Output during simulations

Or: How do I know that my simulation is running?

OpenPathSampling is designed to be a library, meaning that we intend many parts of the code to be reused within other packages that our users might develop. Indeed, every OPS simulation is technically an application that uses OPS as a library. This means that, for the most part, we try to keep default output minimal. The primary output from an OPS simulation is the netCDF file, where all data about the simulation is stored. Other output along the way is secondary.

While your simulation is running, there are four ways you can see evidence that it is running. This document will discuss each of them, including some caveats about how you should or should not use them and how to customize their behavior.

Progress output (default stdout)

The most obvious evidence that your simulation is running is our default output to stdout, which, in the case of a PathSampling simulation, includes the Monte Carlo step number, the elapsed time, and an estimate of the time remaining. An example output:

Working on Monte Carlo cycle number 26
Running for 4 minutes 15 seconds - 10.21 seconds per step
Estimated time remaining: 1 day 4.28 hours

If you don’t want to print this to stdout, you can change the value of PathSampling.output_stream to any file handler you desire. For example, if you want to silence it, you can use sampler.output_stream = open(os.devnull) (after creating sampler as an instance of PathSampling). Note that this also true for any subclass of PathSimulator, not just PathSampling.

Read the netCDF file

One of the reasons we use netCDF as the file format for OPS is that it can be read while it is open for writing. Since the analysis of OPS data uses this file, this is the recommended approach. You can begin to develop your specialized analysis tools while you simulation is still running! The netCDF file is the primary output of an OPS simulation.

Note that there are a few caveats here: while you can simultaneously have an open file handler for writing and one for reading, you cannot open a file for reading at the exact moment that it is being written to. This isn’t a problem for large systems (where you may do one quick block of writing per hour or longer), but can be a problem for small systems.

See various documentation and examples of analysis to see what you can do with the resulting netCDF file.

Logging what the code is doing

Another way to see what is happing during the simulation is to enable logging. Logging will give details of what step we’re on, what path mover has been selected, how far the trajectory has progressed (if generating a trajectory), and whether the move is accepted.

Note

Do not use logging output for analysis. Logging output is not considered to be part of the API, and the format and details provided are subject to change at any time.

The logging facilities use the standard Python logging library. This can be configured either in code or using a configuration file. One example configuration file is our default info-level configuration.

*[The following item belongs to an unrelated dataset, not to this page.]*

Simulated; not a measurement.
{"material": "P4/mmm MnPt(110) on I4/mmm Nd₂O₂Te(102)", "family": "metals on semiconductors and insulators", "design": {"substrate": "Nd2O2Te", "film": "MnPt", "fit": 1}, "method": "One abrupt interface between two stoichiometric slabs in vacuum, at 0 K, with the film strained to the substrate. Indices are on the axes of each space group's standard setting. Each crystal was relaxed beforehand in r²SCAN+rVV10 in VASP. The learned potential PET-MAD ranked its faces and endings, and with D3 chose the arrangement, and but for magnetic metals and some other magnets set the film's thinning and inner displacements and each slab's far face, which DFT holds as they are. r²SCAN+rVV10 in our DFT code (PAW, 480 eV, dipole correction) relaxed up to 6 Å on each side of the interface, and the same atoms of each slab alone, for up to three pairs of endings. The values are those of the pair with the highest work of separation less the cost of its two cuts, which is the potential's less what the bare slabs gain in DFT. Band edges are those of the unstrained bulk crystals in HSE06, plus any spin–orbit shift from r²SCAN in VASP, lined up by the atoms' potentials in each slab's middle, and followed to the interface along any field there.", "check_against_measurements": {"summary": "The barriers were compared with published measurements on 249 pairs, whatever face was measured and with a pair's two barriers related by its measured gap, and were 0.45 eV off for electrons and 0.53 for holes (root mean square), with the largest misses on wide gaps. Their differences between two substrates under one metal beat predicting none, though for electrons only narrowly without the gaps of over 5 eV, but those between two metals on one substrate didn't: they were 0.44 eV off against 0.38, though 70% of those measured at 0.2 eV or more had the right sign. The works were compared with those of 62 pairs, mostly from liquid drops on ceramics or glass and then raised by 28% (the median by which the solid metals' calculated surface energies exceed their liquids' measured surface tensions), and were 0.76 J/m² too high on average, most of all on nitrides, SiC and diamond, and their differences were worse than predicting none (1.04 against 0.54 J/m²). The dipole is unchecked. Where two metals' barriers were calculated to differ by 0.65 eV or more, the measured difference was typically a third of that, so a ranking of metals is the calculation's, and may not hold in real contacts. The 25 electron barriers that were calculated at 0.6 eV or less, with 1.5 eV or more for holes, were 0.5 eV too low on average. About a fifth of the library was added after this comparison: most of its magnets, ordered alloys and semimetals, every crystal of over 24 atoms, and those with Pr, Nd or a noble gas. Eleven electron barriers with those metals, seven of them Cr's, were then 0.77 eV off, or 0.43 without Cr on BN, which was 2.2 eV too low. Three more were stopped unfinished.", "properties": {"electron barrier": {"bar": "missed, with an error in a change of substrate of 0.63 eV, against a bar of 0.40 and 1.31 for predicting no change", "least_change_taken_as_resolved": "0.65 eV"}, "hole barrier": {"bar": "missed, with an error in a change of substrate of 0.80 eV, against a bar of 0.40 and 1.71 for predicting no change", "least_change_taken_as_resolved": "0.8 eV"}}, "failed": {"a barrier's change between two metals on one substrate": "an error of 0.44 eV, against a bar of 0.40 and 0.38 for predicting no change", "work of separation": "an error in a change of 1.04 J/m², against a bar of 0.45 and 0.54 for predicting no change"}}, "known_limit": "Against measurements of liquid metals on crystals with a gap, this method's works of separation did worse than predicting no change. They are those of ideal, clean faces, and can be many times the measured ones, above all on diamond, SiC and nitrides.", "warnings": ["r²SCAN often makes a magnetic metal's moments too large, as it may MnPt's.", "The 4f electrons of Nd are held in the core, as for a trivalent atom, by pslibrary's PAW files with an added f projector that was set by agreement with VASP.", "In real Nd₂O₂Te, 4f levels can lie inside this gap, which may then be narrower, and neither code has them.", "Nothing tests how far the two crystals would react in time, or whether this interface could be grown. Other faces, endings or oxygen contents can give very different values."], "substrate": {"formula": "Nd2O2Te", "space_group": "I4/mmm", "lattice_lengths_A": [4.046, 4.046, 12.863], "face": "(102)", "cells_in_the_ending": 1, "outer_planes_before_relaxing": "Nd, O₂Te at 0.6 Å, Nd at 1.2 Å, Nd at 1.7 Å", "on_the_relaxed_bare_face": "each element's outermost atom lies at a depth of 0.0 Å for Nd, 0.3 Å for O and 0.5 Å for Te", "hse06_gap_eV": 2.17, "r2scan_rvv10_gap_without_spin_orbit_coupling_eV": 1.97, "spin_orbit_coupling_included": true, "bare_ionisation_energy_eV": 3.86, "bare_electron_affinity_eV": 1.68}, "film": {"formula": "MnPt", "space_group": "P4/mmm", "lattice_lengths_A": [2.826, 2.826, 3.649], "face": "(110)", "cells_in_the_ending": 1, "outer_planes_before_relaxing": "MnPt, MnPt at 2.0 Å", "on_the_relaxed_bare_face": "each element's outermost atom lies at a depth of 0.0 Å for Mn and 0.2 Å for Pt", "note": "The lattice lengths are the unstrained crystal's, and the bare levels the strained film's.", "bare_work_function_eV": 4.53}, "fit": "4 cells of MnPt(110) on 1 of Nd₂O₂Te(102), with [1-10] along [010], in 61.5 Å² and 103 atoms; the film is strained by +4.1% and +1.2% in the plane and −2.9% along its normal", "values": {"electron_barrier_eV": 1.47, "hole_barrier_eV": 0.7, "work_of_separation_J_per_m2": 1.35, "shortest_distance_across_A": 1.97, "interface_dipole_eV": 1.37}, "standard_errors": {}, "definitions": {"electron_barrier_eV": "The substrate's conduction edge less the Fermi level.", "hole_barrier_eV": "The Fermi level less the substrate's valence edge.", "work_of_separation_J_per_m2": "The energy to part the interface into two relaxed slabs, with the film still strained.", "shortest_distance_across_A": "The shortest distance between an atom of the substrate and one of the film.", "interface_dipole_eV": "How far joining raises the film's levels against the substrate's, from where a common vacuum level puts them."}, "search": ["the learned potential PET-MAD, with D3's dispersion, relaxed 32 placings, and has a work of separation of 1.65 J/m² for this one", "Nd₂O₂Te ends, before relaxing and in one cell of its face, in Nd, O₂Te at 0.6 Å, Nd at 1.2 Å, Nd at 1.7 Å", "MnPt ends, before relaxing and in one cell of its face, in MnPt, MnPt at 2.0 Å", "MnPt's (110) is (100) on the fcc-like axes that are often used for it", "the potential has no spin, and was given La in place of Nd and V in place of Mn", "in the search, magnetic MnPt kept its bulk's structure throughout"], "other_endings": [], "bonding": "shortest distance across 1.97 Å (Mn–O, the film's atom first); contacts within 1.17 times their covalent radii and 0.7 Å of both atoms' shortest: Mn–O 3.3 per nm² at 1.97–2.03 Å, Pt–Nd 3.3 per nm² at 2.67–3.11 Å, Mn–Te 1.6 per nm² at 2.70 Å, Mn–Nd 1.6 per nm² at 3.77 Å", "magnetism": ["bulk MnPt is antiferromagnetic, with 4.0 µB on Mn, which came lowest from 6 collinear starts in VASP's r²SCAN before it was relaxed, by 72 meV for each magnetic atom; longer and non-collinear orders weren't tried, and the real crystal's may differ", "in our DFT code's spheres, which differ from VASP's, its magnetic atoms nearest the interface have 3.6 to 4.2 µB on Mn, against 4.3 µB on Mn at the bare face; inside the slab they have 4.0 µB on Mn", "MnPt's cells are counted as magnetic ones, and its slab's moments needn't cancel", "with spins started as in the bulk, the joined cell has −0.9 µB, and its parts 0.0"], "moments_of_the_structures_atoms_bohr_magnetons": [-0.0, -0.0, 0.0, -0.0, -0.0, -0.0, 0.0, -0.0, -0.0, -0.0, -0.0, -0.0, -0.0, -0.0, -0.0, -0.0, -0.0, -0.0, -0.0, -0.0, -0.0, -0.0, -0.0, -0.0, -0.0, -0.0, -0.0, -0.0, -0.0, -0.0, -0.0, -0.0, -0.0, -0.0, 0.0, -0.0, -0.0, -0.0, -0.0, -0.0, -0.0, -0.0, -0.0, -0.0, 0.0, 0.0, -0.01, -0.0, -0.02, -0.0, -0.02, 0.03, 0.01, -0.02, -0.01, -0.01, -4.27, 4.07, -0.04, 0.02, -4.04, 4.01, -0.02, 0.04, -3.97, 3.69, -0.01, -0.01, -4.27, 4.07, -0.04, 0.02, -4.05, 4.01, -0.04, -0.03, -3.93, 4.13, -0.0, -0.01, -4.27, 4.07, -0.04, 0.02, -4.04, 4.04, -0.03, -0.02, -4.01, 3.59, 0.0, -0.01, -4.26, 4.07, -0.04, 0.02, -4.05, 4.06, -0.03, 0.02, -4.01, 4.23, 0.02], "structure": {"cell_A": [[4.046, 0.0, 0.0], [0.0, 15.196, 0.0], [0.0, 0.0, 43.2]], "symbols": "Nd O O Te Nd Nd O O Te Nd Nd O O Te Nd Nd O O Te Nd Nd O O Te Nd Nd O O Te Nd Nd O O Te Nd Nd O O Te Nd Nd O O Te Nd Nd O O Te Nd Nd O O Te Nd Pt Mn Mn Pt Pt Mn Mn Pt Pt Mn Mn Pt Pt Mn Mn Pt Pt Mn Mn Pt Pt Mn Mn Pt Pt Mn Mn Pt Pt Mn Mn Pt Pt Mn Mn Pt Pt Mn Mn Pt Pt Mn Mn Pt Pt Mn Mn Pt", "substrate_atoms": 55, "positions_from_the_learned_potential_A": [[2.02, 13.28, 6.54], [0.0, 6.83, 7.08], [4.04, 14.24, 6.93], [4.05, 10.63, 6.99], [2.02, 7.83, 7.62], [4.05, 4.76, 8.23], [2.02, 13.44, 8.77], [2.02, 5.81, 8.8], [2.02, 2.06, 8.74], [4.04, 14.52, 9.33], [2.02, 11.34, 9.91], [0.0, 4.8, 10.54], [4.05, 12.42, 10.52], [4.04, 8.58, 10.49], [2.02, 5.82, 11.21], [4.04, 2.68, 11.62], [2.02, 11.34, 12.29], [2.02, 3.74, 12.29], [2.02, 15.14, 12.29], [4.05, 12.32, 12.91], [2.02, 9.28, 13.38], [0.0, 2.66, 14.0], [0.0, 10.26, 14.0], [0.0, 6.46, 14.0], [2.02, 3.65, 14.62], [0.0, 0.6, 15.1], [2.02, 9.18, 15.72], [2.02, 1.59, 15.72], [2.02, 12.98, 15.72], [4.05, 10.17, 16.34], [2.02, 7.12, 16.81], [0.0, 0.51, 17.43], [0.0, 8.11, 17.43], [0.0, 4.31, 17.43], [2.02, 1.5, 18.05], [0.0, 13.64, 18.52], [2.02, 7.03, 19.14], [2.02, 14.63, 19.14], [2.02, 10.83, 19.14], [4.04, 8.01, 19.83], [2.02, 4.99, 20.54], [0.0, 13.61, 20.85], [4.04, 6.02, 21.16], [4.04, 2.25, 21.06], [2.02, 14.66, 21.48], [4.05, 11.38, 21.65], [2.02, 5.0, 23.04], [2.03, 12.39, 22.28], [2.02, 8.82, 22.77], [4.04, 6.07, 23.65], [2.02, 2.9, 24.26], [4.04, 11.51, 25.15], [4.04, 3.95, 25.01], [4.04, 15.16, 24.27], [2.01, 12.33, 24.57], [4.04, 13.52, 36.66], [2.02, 11.62, 36.66], [4.04, 11.62, 34.72], [2.02, 13.52, 34.72], [4.04, 13.52, 32.78], [2.02, 11.62, 32.78], [4.04, 11.62, 30.84], [2.02, 13.52, 30.84], [4.04, 13.52, 28.9], [2.02, 11.62, 28.9], [4.04, 11.62, 26.96], [2.02, 13.52, 26.96], [4.04, 2.12, 36.66], [2.02, 0.22, 36.66], [4.04, 0.22, 34.72], [2.02, 2.12, 34.72], [4.04, 2.12, 32.78], [2.02, 0.22, 32.78], [4.04, 0.22, 30.84], [2.02, 2.12, 30.84], [4.04, 2.12, 28.9], [2.02, 0.22, 28.9], [4.04, 0.22, 26.96], [2.02, 2.12, 26.96], [4.04, 5.92, 36.66], [2.02, 4.02, 36.66], [4.04, 4.02, 34.72], [2.02, 5.92, 34.72], [4.04, 5.92, 32.78], [2.02, 4.02, 32.78], [4.04, 4.02, 30.84], [2.02, 5.92, 30.84], [4.04, 5.92, 28.9], [2.02, 4.02, 28.9], [4.04, 4.02, 26.96], [2.02, 5.92, 26.96], [4.04, 9.72, 36.66], [2.02, 7.82, 36.66], [4.04, 7.82, 34.72], [2.02, 9.72, 34.72], [4.04, 9.72, 32.78], [2.02, 7.82, 32.78], [4.04, 7.82, 30.84], [2.02, 9.72, 30.84], [4.04, 9.72, 28.9], [2.02, 7.82, 28.9], [4.04, 7.82, 26.96], [2.02, 9.72, 26.96]], "relaxed_positions_A": [[2.02, 13.28, 6.54], [0.0, 6.83, 7.08], [4.04, 14.24, 6.93], [4.05, 10.63, 6.99], [2.02, 7.83, 7.62], [4.05, 4.76, 8.23], [2.02, 13.44, 8.77], [2.02, 5.81, 8.8], [2.02, 2.06, 8.74], [4.04, 14.52, 9.33], [2.02, 11.34, 9.91], [0.0, 4.8, 10.54], [4.05, 12.42, 10.52], [4.04, 8.58, 10.49], [2.02, 5.82, 11.21], [4.04, 2.68, 11.62], [2.02, 11.34, 12.29], [2.02, 3.74, 12.29], [2.02, 15.14, 12.29], [4.05, 12.32, 12.91], [2.02, 9.28, 13.38], [0.0, 2.66, 14.0], [0.0, 10.26, 14.0], [0.0, 6.46, 14.0], [2.02, 3.65, 14.62], [0.0, 0.6, 15.1], [2.02, 9.18, 15.72], [2.02, 1.59, 15.72], [2.02, 12.98, 15.72], [4.05, 10.17, 16.34], [2.02, 7.12, 16.81], [0.0, 0.51, 17.43], [0.0, 8.11, 17.43], [0.0, 4.31, 17.43], [2.02, 1.5, 18.05], [0.0, 13.64, 18.52], [2.02, 7.03, 19.14], [2.02, 14.63, 19.14], [2.02, 10.83, 19.14], [4.05, 8.02, 19.78], [2.02, 5.01, 20.34], [0.0, 13.54, 20.84], [4.05, 5.99, 20.95], [4.05, 2.24, 20.88], [2.02, 14.58, 21.39], [4.05, 11.42, 21.97], [2.02, 4.99, 22.72], [2.02, 12.46, 22.4], [2.02, 8.72, 22.65], [4.05, 6.03, 23.31], [2.02, 2.96, 23.85], [4.05, 11.76, 24.54], [4.05, 3.94, 24.47], [4.05, 15.42, 24.02], [2.02, 12.86, 24.61], [4.05, 13.58, 36.49], [2.02, 11.68, 36.49], [4.05, 11.68, 34.55], [2.02, 13.58, 34.55], [4.05, 13.58, 32.62], [2.02, 11.68, 32.62], [4.05, 11.66, 30.67], [2.02, 13.57, 30.7], [4.05, 13.57, 28.81], [2.02, 11.59, 28.71], [4.05, 11.38, 26.53], [2.02, 13.63, 27.16], [4.05, 2.19, 36.49], [2.02, 0.29, 36.49], [4.05, 0.29, 34.55], [2.02, 2.19, 34.55], [4.05, 2.19, 32.62], [2.02, 0.29, 32.62], [4.05, 0.31, 30.67], [2.02, 2.24, 30.68], [4.05, 2.25, 28.72], [2.02, 0.39, 28.78], [4.05, 0.37, 26.72], [2.02, 2.23, 26.88], [4.05, 5.99, 36.49], [2.02, 4.09, 36.49], [4.05, 4.09, 34.55], [2.02, 5.99, 34.55], [4.05, 5.99, 32.62], [2.02, 4.09, 32.62], [4.05, 4.11, 30.65], [2.02, 5.98, 30.65], [4.05, 5.95, 28.64], [2.02, 4.14, 28.62], [4.04, 4.12, 26.43], [2.02, 6.05, 26.72], [4.05, 9.78, 36.49], [2.02, 7.89, 36.49], [4.05, 7.89, 34.55], [2.02, 9.78, 34.55], [4.05, 9.78, 32.62], [2.02, 7.89, 32.62], [4.05, 7.85, 30.64], [2.02, 9.75, 30.67], [4.05, 9.74, 28.71], [2.02, 7.83, 28.67], [4.04, 7.82, 26.62], [2.02, 9.69, 26.85]], "largest_force_eV_per_A": 0.062}, "run_times": ["structure search with the learned potential PET-MAD and D3 (103 atoms): 154 s on 16 vCPUs (AMD EPYC).", "r²SCAN+rVV10 potentials and edges of a bulk crystal in our DFT code (5 atoms): 9 s on 16 vCPUs (Intel Xeon).", "HSE06 band edges of a bulk crystal in our DFT code (5 atoms): 28 s on 16 vCPUs (AMD EPYC).", "r²SCAN+rVV10 relaxation of a slab in our DFT code, 4 runs (48 to 103 atoms): 81 to 3,647 s each on 16 vCPUs (AMD EPYC, Intel Xeon).", "r²SCAN+rVV10 single point of a slab in our DFT code (103 atoms): 357 s on 60 vCPUs (AMD EPYC).", "r²SCAN+rVV10 single point of a slab in our DFT code, 2 runs (48 to 55 atoms): 55 to 65 s each on 16 vCPUs (AMD EPYC, Intel Xeon)."]}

To use it, add the following lines in your code when you would like to enable logging (after putting the logging.conf file in your working directory):

import logging.config
logging.config.fileConfig("logging.conf", disable_existing_loggers=False)

By default, that logs info-level information to a file called ops_output.log. You can change the file (including outputting to stdout), or the format of the log entries, or the verbosity of the logs, all using standard Python tools.

For more details on how to use Python’s logging facilities, see:

In particular, details on how to use a logging configuration file, see:

https://docs.python.org/3/howto/logging.html#configuring-logging

Note

You can not combine sending progress output to stdout and sending logging information to stdout. When written to stdout, the progress information tells your terminal to delete and overwrite the lines from the preceding update; combined with logging it will delete lines from the logging instead!

See a live visualization of the simulation

The last way to see what is happening during you simulation is perhaps the most fun, but also the least practical. You can visualize the last step of a path sampling simulation by creating a StepVisualizer2D object, which projects your paths into the plane of an arbitrary pair of collective variables. The direction of the path is indicated with a dot as the final frame (like an arrowhead). The color of the path indicates its ensemble. Heavy-width trajectories show the current state; light width trajectories (with hollow final frames) indicate rejected trial moves.

To use a StepVisualizer2D during a path sampling simulation, assign it to the PathSampling.live_visualization attribute. It will be updated after every PathSampling.save_frequency MC steps – this is also how frequently the data is sync’d to disk, and how often we run sanity checks (ensuring that all paths are in the expected ensembles). By default, this is after every step, but for performance reasons it is much less frequent for toy models and small systems.

Of course, this visualization is not practical for long-running simulations, since it requires an interactive environment. However, the same tool can be used to replay the simulation from a file. The analysis examples demonstrate how to do this.